Company Location Fort Worth, Texas
Company Website https://kimbellart.org/

The Kimbell Art Museum officially opened on October 4, 1972. The Kimbell Art Foundation, which owns and operates the Museum, had been established in 1936 by Kay and Velma Kimbell, together with Kay’s sister and her husband, Dr. and Mrs. Coleman Carter. Early on, the Foundation collected mostly British and French portraits of the eighteenth and nineteenth centuries. By the time Mr. Kimbell died in April 1964, the collection had grown to 260 paintings and 86 other works of art, including such singular paintings as Hals’s Rommel-Pot Player, Gainsborough’s Portrait of a Woman, Vigée Le Brun’s Self-Portrait, and Leighton’s Portrait of May Sartoris. Motivated by his wish “to encourage art in Fort Worth and Texas,” Mr.

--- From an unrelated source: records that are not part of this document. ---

{"compound": "calcium cerium hydride (Ca₂Ce₂H₉)", "space_group": "I4/mmm, tetragonal", "method": "ML-r2SCAN", "G-modulus [GPa]": 38.9}
{"compound": "crystalline Sc₃Ag gate electrode on a-Al₂O₃", "method": "ML-r2SCAN", "remark": "a learned potential made the glass; this method failed a lab check", "effective work function [eV]": 3.42}
{"compound": "amorphous SiO₂/HfO₂ with a dipole layer of Ga oxide", "method": "ML-r2SCAN", "remark": "a learned potential made the glass; this method failed a lab check; the HfO2 is largely crystalline", "ΔVth [V]": 0.134}
{"compound": "nickel rhodium antimonide (NiRhSb₆)", "space_group": "C2/m, monoclinic", "system": "(100) face", "method": "ML-r2SCAN", "work function φ [eV]": 4.67}
{"compound": "Ca₄In₃Zn intermetallic", "space_group": "P4/mmm, tetragonal", "method": "ML-r2SCAN", "G-modulus [GPa]": 23.6}
{"compound": "NdGa₂(101̄1) covered by Pb₂ZrTiO₆(110) [perovskite (100)]", "method": "ML-r²SCAN+rVV10", "remark": "this method failed a lab check", "ideal work of separation [J/m2]": 1.57}
{"compound": "GaP(001)–YNi interface", "method": "ML-r2SCAN", "γ_int [J/m2]": -1.53}
{"compound": "a-Ge₀.₂₉Si₀.₁₂Se₀.₅₉", "method": "ML-r²SCAN+D3", "remark": "a learned potential made the glass", "energy of formation [eV/atom]": -0.24}
{"compound": "RbK₆SbF₁₂", "space_group": "P1̄, triclinic", "method": "ML-r2SCAN", "E_form [eV/atom]": -2.91}
{"compound": "IrO₂(110) on a MoO₃(100) substrate", "method": "ML-r²SCAN+rVV10 with HSE06 band edges", "remark": "this method failed a lab check", "electron barrier height [eV]": 0.39}
{"compound": "NaCsSiS₃", "space_group": "C2/m, monoclinic", "method": "ML-r²SCAN+rVV10", "E_form [eV/atom]": -1.28}
{"compound": "CaSnO₃/Ba₀.₅Sr₀.₅Zr₀.₂₅Ti₀.₇₅O₃ interface grown on AgTaO₃(001)", "method": "an ML model of a dielectric-dependent hybrid with spin–orbit coupling", "remark": "this method failed a lab check", "band offset CBM(Ba₀.₅Sr₀.₅Zr₀.₂₅Ti₀.₇₅O₃) − CBM(CaSnO₃) [eV]": -0.65}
| compound | space group | case | functional | solution energy relative to the elemental solute [eV] |
|---|---|---|---|---|
| Ag (silver) | No. 225 | dilute Cr impurity | ML-r²SCAN | 0.70 |
| Au | Fm-3m | dilute Bi solute | ML-r²SCAN | 0.75 |
| fcc indium | - | dilute Ga impurity | ML-r²SCAN | 0.40 |
| face-centered cubic palladium | - | dilute Al impurity | ML-r²SCAN | -2.68 |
Estimates from a network trained on simulations for possibly hypothetical materials.

According to ML-r2SCAN, MgPt2Sn2 in Pmmn, No. 59 has an ε1 at 633 nm of -6.7.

Estimates, from a fitted model

# ML-estimated volume per atom [Å³/atom]
IH₇CdC₃O₂Cl₂ is 14.6
Si₄WPt₃ is 14.6
KVCr2O8 is 15.1
Ga₂ZnCl₈ [No. 14] is 28
PtBeSb is 17.0
K6TbCd3I15 is 41
Cs₃Ge₂P₅S₁₈ is 27
Na₂Fe₀.₉₇Ga₀.₀₃CuF₇ is 12.6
Approximate values from a learned model for possibly hypothetical materials

Sn (Fd-3m), dilute W solute
functional: ML-r²SCAN
heat of solution with respect to the pure elemental solute: 3.76 eV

Neural-network predictions for materials that may not exist

Q: What does ML-r2SCAN shifted to the HSE06 gap give for Cs3Rb2PuO6 [C2/m]?
A: The predicted absorption edge offset above Eg is 0.172 eV.

Task: estimate the ML-r2SCAN shifted to the HSE06 gap result for tetragonal Cs1 F5 Ge1 [P4/mmm, No. 123].
Answer: predicted absorption edge offset above Eg 0.708 eV

Q: What does ML-r2SCAN+rVV10 shifted to the HSE06 gap give for Ba6SeS5 [C2/m]?
A: The predicted absorption edge offset above Eg is 0.182 eV.

Task: estimate the ML-r2SCAN shifted to the HSE06 gap result for Mn5Al3Bi2F25 [C2/c].
Answer: predicted absorption edge offset above Eg 0.215 eV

Kimbell left his estate to the Foundation, charging it with the creation of a museum. Mr. Kimbell had made clear his desire that the future museum be “of the first class,” and to further that aim, within a week of his death, his widow, Velma, contributed her share of the community property to the Foundation.

 

With the appointment in 1965 of Richard F. Brown, then director of the Los Angeles County Museum of Art, as the Museum’s first director, the Foundation began planning for the future museum and development of the collection, both of which would fulfill the aspirations of Mr. Kimbell. To that end, under the leadership of its President, Mr. A. L. Scott, and in consultation with Ric Brown, the nine-member Board of Directors of the Foundation—consisting of Mrs. Kimbell; Dr. Carter; his daughter and her husband, Mr. and Mrs. Ben J. Fortson; Mr. C. Binkley Smith; Mr. P. A. Norris, Jr.; Mr. J. C. Pace, Jr.; and attorney Mr. Benjamin L. Bird—adopted a policy statement for the future museum in June 1966, outlining its purpose, scope, and program, among other things. That statement remains to this day the operative guide for the Museum. In accordance with that policy, the Foundation acquires and retains works of so-called “definitive excellence”—works that may be said to define an artist or type regardless of medium, period, or school of origin. The aim of the Kimbell is not historical completeness but the acquisition of individual objects of “the highest possible aesthetic quality” as determined by condition, rarity, importance, suitability, and communicative powers. The rationale is that a single work of outstanding merit and significance is more effective as an educational tool than a larger number of representative example

 

Two aspects of the 1966 policy in particular would have the greatest impact on changing the Kimbell collection: an expansion of vision to encompass world history and a new focus on building through acquisition and refinement a small collection of key objects of surpassing quality. The Kimbell collection today consists of about 350 works that not only epitomize their periods and movements but also touch individual high points of aesthetic beauty and historical importance.